Richard Varvill, technical director and one of the founders of Reaction Engines believes the Skylon spaceplane project is now reaching its final stages. After decades of withdrawn government support and huge technical hurdles, the tide has turned in favour of high-tech manufacturing and, more importantly, human space travel. A recent study into the Skylon’s ability to carry passengers suggests that a trip to orbit in an upright seat, for stays of up to 14 days, would cost around $500,000. Compared with the plans of some groups, Skylon’s space tourism ambitions are still relatively modest. However, the team is also looking to include an upper stage that would move out of low Earth orbit and, if successful, the project could have far wider significance.
Reaction Engines has been undergoing internal preparations for significant events, which are to be covered in their September update. UK officials will meet next week at a special two-day workshop next week, which will investigate how it can be developed commercially.
Heat it up: Pre-cooler uses thin-wall tubes
The Skylon is based around a synergistic air-breathing rocket engine (SABRE) that uses jet propulsion to reach the edge of the Earth’s atmosphere before switching to rocket power to get into orbit. The first phase of SABRE requires air from the atmosphere to be cooled before being compressed into the engine and burned with hydrogen, while the second phase draws on liquid hydrogen and a small supply of liquid oxygen to propel the plane into space at speeds of Mach 25.
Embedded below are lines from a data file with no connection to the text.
Ni2InSb in Pmn21, (100) surface, 7.6 Å film / AM05 (remark: doubtful: it includes the strain energy of another functional's geometry) / surface energy: 1.3 J/m²
(0 1 0)-oriented Ga₃Al₂P₄As surface in Cm, No. 8, slab thickness = 3.9 Å / WC (remark: doubtful: it includes the strain energy of another functional's geometry) / surface energy: 0.7 J/m²
(0001)-oriented alpha-cobalt surface in P6₃/mmc, No. 194, slab thickness = 13.9 Å / DFT-PBEsol / surface energy: 2.5 J/m²; vs expt.: Co (β (HCP), P63/mmc): mean surface energy 2.1 J/m²
(0 0 1)-oriented rutile titanium dioxide surface, slab thickness = 4.4 Å / MACE-MPA-0 (machine-learned potential) / surface energy: 1.7 J/m²; vs expt.: TiO2 (rutile, P42/mnm): mean surface energy 2.2 J/m² (calorimetry)
(11-20)-oriented NaAlSSe surface in R3m, No. 160, slab thickness = 16.2 Å / DFT-PBE (remark: doubtful: it includes the strain energy of another functional's geometry) / surface energy: 0.3 J/m²
rutile SnO2 in P42/mnm, (110) surface, 10.1 Å film / DFT-PBEsol / surface energy: 1.2 J/m²
TiPdGe in P-62m, (10-10) surface, 3.8 Å film / DFT-PBEsol / surface energy: 1.9 J/m²
Na3In2CoO6 in C2/m, (010) surface, 14.1 Å film / PBEsol+U (remark: doubtful: it includes the strain energy of another functional's geometry) / surface energy: 1.4 J/m²
(1 0 0)-oriented ordered AlP₀.₅As₀.₅ surface in P-4m2, No. 115, slab thickness = 6.0 Å / DFT (LDA) (remark: doubtful: it includes the strain energy of another functional's geometry) / surface energy: 1.1 J/m²
(1 0 0)-oriented ordered Hf₀.₆Ti₀.₄N surface in C2/m, No. 12, slab thickness = 18.2 Å / PET-MAD-S 1.6 (machine-learned potential) / surface energy: 2.8 J/m²
(11-20)-oriented WC-type molybdenum phosphide surface, slab thickness = 11.3 Å / DFT-PBE / surface energy: 2.4 J/m²
(1 0 0)-oriented HfW surface in Cmmm, No. 65, slab thickness = 10.0 Å / DFT-PBEsol (remark: doubtful: it includes the strain energy of another functional's geometry) / surface energy: 2.5 J/m²
(0001)-oriented β-germanium nitride surface, slab thickness = 7.7 Å / DFT (LDA) (remark: doubtful: it includes the strain energy of another functional's geometry) / surface energy: 2.3 J/m²
FeCoAs2 in Pmn21, (010) surface, 10.4 Å film / MACE-MPA-0 (machine-learned potential) / surface energy: 1.7 J/m²
(0001)-oriented Li₂AgP surface in P6₃/mmc, No. 194, slab thickness = 3.8 Å / PW91 / surface energy: 0.5 J/m²
Ba2SnPbO6 in I4/m, (100) surface, 8.9 Å film / rVV10 (remark: doubtful: it includes the strain energy of another functional's geometry) / surface energy: 1.2 J/m²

The breakthrough for Reaction Engines has been in the development of its pre-cooler system. At Mach 5, SABRE will need to cope with gases entering at temperatures reaching 1,000 degrees celcius. The pre-cooler uses thousands of small-bore thin-wall tubes, each around the width of a human hair, to drop the air temperature to -150degrees celcius in just 30ms. Back when Skylon was still a concept, the required heat exchangers for this type of pre-cooled jet engine were impossible to make, but with improvements in materials and manufacturing techniques, Varvill believes the technology has turned a corner. If all goes well, we’re hoping to run tests by the middle of 2011 in front of a Viper jet engine.